London Symphony Orchestra, Pires, Haitink, Barbican Hall

Her appearances in this country are rare enough as it is so to discover that Maria Joao Pires was to be a late substitute (for the indisposed Murray Perahia) was precious consolation indeed. She played Mozart’s last and in some ways sparest Piano Concerto – No.27 in B-flat minor – with the kind of profound simplicity that defies analysis: art concealing art and digging deeper in the process.

The first thing you noticed was the sound – beautiful and deftly articulate – subtly adjusted in scale to duet intimately with the outstanding solo woodwinds of the London Symphony Orchestra, indeed enjoy a shared mimicry in quicksilver exchanges with the solo flute and oboe. The elegiac slow movement was so simple and unadorned as to have one thinking – as I am sure Mozart imagined – that this music was somehow “in the air”, a fleeting improvisation created in the playing of it. And then the playful finale, again effortless but peppered with rapier-sharp, light-catchingly brilliant flourishes. It was nigh-on perfect. But could one argue that it was perhaps too self-effacing, that Pires’ quietly unassuming approach lacked an element of fantasy? I am playing devil’s advocate here suggesting that Mozart was more of a romantic than Pires would have us believe – but then again there are many ways to the heart of a singular genius.

Anton Bruckner dubbed his Fourth Symphony the “Romantic” though the epithet might just as easily apply to others in the canon.
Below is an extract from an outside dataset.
When CuFe₂MnNi₆Pt₂ (I4mm, #107) is calculated with BEEF-vdW (remark: doubtful: it includes the strain energy of another functional's geometry), the mixing energy relative to MnFePtNi₃ and CuFePtNi₃ in the P4mm structure is -22.45 meV atom⁻¹.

But there is something extraordinarily evocative about the sound of a solo horn (the excellent David Pyatt) floating dreamily on an early morning haze of tremolando strings. As Bruckner landscapes go this one is indeed green and pleasant and full of those almost clichéd invocations of far-reaching vistas. The horns dominate and whether pumping out exultant fanfares (in the scherzo) or burnished fortissimo unisons the LSO section was on splendid form. So, too, the whole panoply of brass, beefy and bright with Bruckner, the outdoor man, as much in evidence as the spiritualist.

There is no safer pair of hands in this music than Bernard Haitink. His sense of pacing and spacing, of the larger picture beyond the fine detailing, is second to none. He made so much here of the slow movement’s atmospheric modulations and if at times one wanted a little more phrasal flexibility and dynamic gradation so that the real climaxes stood out from the succession of brassy tuttis the results were undeniably impressive.